Between Sleep and Liberation in Indian Traditions: Lucid Dreaming, Out-of-Body Experiences, and the Architectures of Liminal Consciousness
Religions February 24, 2026 Peer reviewed DOI: 10.3390/rel17030279 via OpenAlex
Summary
The article explores liminal states of consciousness, such as lucid dreaming and out-of-body experiences, within Indian religious traditions, arguing these are not just psychological anomalies but intentional frameworks for exploring self and reality. It presents a comparative analysis across Vedāntic, Yogic, Buddhist, and Jain systems, revealing diverse interpretations from various philosophical models and modern neuroscience.

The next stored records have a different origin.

Ba3MoB2O9 in P1 | DFT (PBE) | ΔH$_f$ -2.6 eV atom⁻¹
KNbS2 in P63/mmc | r2SCAN meta-GGA | ΔH$_f$ -1.4 eV atom⁻¹
MnCoS$_2$ in P$\bar{4}$m2 | r2SCAN meta-GGA | ΔH$_f$ -0.8 eV atom⁻¹
RuLaSi$_3$ in I4mm | DFT (PBE) | ΔH$_f$ -0.7 eV atom⁻¹
FeRa$_2$GeO$_6$ in P2$_1$ | r2SCAN meta-GGA | ΔH$_f$ -2.3 eV atom⁻¹
Sn$_4$SrK$_2$ in Cmc2$_1$ | r2SCAN meta-GGA | ΔH$_f$ -0.4 eV atom⁻¹
Mg5Ir2Pt in P4/mmm | r2SCAN meta-GGA | ΔH$_f$ -0.5 eV atom⁻¹
AgSiAsS4 in P21 | r2SCAN meta-GGA | ΔH$_f$ -0.4 eV atom⁻¹
FeBaNa$_2$O$_5$ in P4/nmm | r²SCAN+U | ΔH$_f$ -1.7 eV atom⁻¹
YLiGe in P$\bar{6}$2m, nonmagnetic calculation | r2SCAN meta-GGA | ΔH$_f$ -0.8 eV atom⁻¹
Nb3C14Te6 in P-6 | r²SCAN+rVV10 | ΔH$_f$ -0.2 eV atom⁻¹
Sn$_2$RhCsS$_6$ in C2/m | DFT (PBE) | ΔH$_f$ -0.7 eV atom⁻¹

Simulation summary

Formula; Space group; Theory; Result
tetragonal ordered Sn0.5Ge0.5O2; I-4; r²SCAN; "density 3.76 g/cm³; energy above competing phases 260 meV/atom; cohesive energy 4.67 eV/atom"
orthorhombic ordered UGe1.5Si1.5; Pmmm; r²SCAN; "density 9.18 g/cm³; energy above competing phases 38 meV/atom; cohesive energy 4.85 eV/atom; states at Fermi level 0.60 per eV per atom"
ferropseudobrookite (iron dititanate); -; r²SCAN+U; "density 4.14 g/cm³; energy above competing phases 2 meV/atom"
In2Sn5Bi2; C2/m; r²SCAN+rVV10; "density 8.18 g/cm³; energy above competing phases 162 meV/atom; cohesive energy 2.94 eV/atom; states at Fermi level 0.46 per eV per atom"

formula; space group; system; functional; remark; result
monoclinic K2YScTe4; P2/m; I incorporated on the Te sublattice (next to 3 K, 1 Sc and 2 Y), 1 in every 16 substituted; r²SCAN; -; substitution energy E_sub 0.41 eV
WMoS3Se; -; In substituting for W in a sheet, 1 in 6; r²SCAN; doubtful; WF 5.67 eV
rhombohedral Bi2LaAlO6; R3; -; WC; doubtful: it includes the strain energy of another functional's geometry; ΔH_f -2.12 eV atom⁻¹
CaPdBi; Pnma; (100) surface, 11.1 Å film; HSE; doubtful: it includes the strain energy of another functional's geometry; surface energy 0.79 J m-2
monoclinic Y2I3; C2/m; neutral vacancy on the I sublattice (site 3 of 3), supercell of 30 atoms, under iodine-rich conditions; rVV10; -; formation energy 3.55 eV
tetragonal LiCu2TaSe4; P-42m; Hf incorporated on the Ta sublattice, 1 in every 4 substituted; r²SCAN; -; "lattice constant a 5.673 Å; c lattice constant 6.280 Å; doped-site bond distance d_avg, averaged over the 4 nearest neighbours 2.499 Å; change in average atomic volume 0.878 %"
rhombohedral Cd5ZnS6; R3; neutral vacancy on the S sublattice (site 1 of 4), pure-element reservoirs, 24-atom supercell; PET-OMat-S (machine-learned potential); -; formation energy 2.54 eV
(100) tetragonal Y4SiSe3 surface; I4/mmm; 8.6 Å slab; MACE-MPA-0 (machine-learned potential); -; surface energy 0.63 J m-2
cubic IrPtCuAl; F-43m; Fe incorporated on the Pt sublattice, 1 in every 8 substituted; GGA-PBEsol; -; substitution energy E_sub 1.37 eV
V4Fe5Ga; P4/mmm; -; r²SCAN; doubtful; ΔH_f -0.05 eV atom⁻¹
(010) monoclinic SrCaO4 surface; C2/m; 4.7 Å slab; GGA-PBEsol; -; surface energy 0.61 J m-2
(11-20) rhombohedral KHS surface; R3m; 4.9 Å slab; GGA-PBEsol; -; surface energy 0.22 J m-2
(0001) hexagonal CuSe2 surface; P6_3/mmc; 9.7 Å slab; HSE; doubtful: it includes the strain energy of another functional's geometry; surface energy 0.91 J m-2
A15 Mo3Si; Pm-3n; -; PBEsol+DMFT; -; "largest screened d-shell local moment in the paramagnetic phase 0.000 μ_B; largest instantaneous d-shell moment m_inst 1.738 μ_B"
Sn2PtS4Se2; -; neutral vacancy on the Se sublattice (next to 1 Pt and 2 Sn) in a sheet, 27 atoms per supercell; HSE12; doubtful; ionization potential 6.60 eV
hexagonal TiNbAlN; P-6m2; -; HSE; -; electronic density of states near the Fermi level (within about 0.2 eV) 0.350 states/eV per atom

- Al₂BGaP₄ (R3m, no. 160): r2SCAN volume 18.3 Å³ per atom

The findings suggest that understanding liminal consciousness requires integrating personal experiences with broader metaphysical contexts, questioning reductionist views in consciousness studies.
Study at a glance
| Design | comparative analysis |
|---|---|
| Population | Indian religious and philosophical traditions |
| Key finding | Liminal states of consciousness are intentionally cultivated frameworks to investigate self and reality, requiring integration of phenomenological reports with their metaphysical contexts. |
Abstract
This article examines the theoretical and practical frameworks surrounding liminal states of consciousness—specifically lucid dreaming and out-of-body experiences (OBEs)—within Indian religious and philosophical traditions. Through a comparative analysis of Vedāntic, Yogic, Buddhist, and Jain systems, the article argues that these states are not merely anomalous psychological events but deliberately cultivated “architectures of liminality” designed to investigate the nature of self, consciousness, and reality. Methodologically, this article offers a comparative analysis of models and categories of liminal consciousness across Indian traditions, critically engaging relevant neurophenomenological frameworks and incorporating a small set of representative first-person exemplars. The results reveal a spectrum of interpretations: from the mind-only projection model of Buddhist dream yoga to the subtle-material interaction model of Jain karmic ontology, and from the embodied cognition framework of modern neuroscience to the disembodied consciousness theories of classical Indian systems. The study concludes that a comprehensive understanding of liminal consciousness must integrate first-person phenomenological reports with the soteriological, ritual, and metaphysical contexts that structure their interpretation, thereby challenging reductionist approaches in contemporary consciousness studies.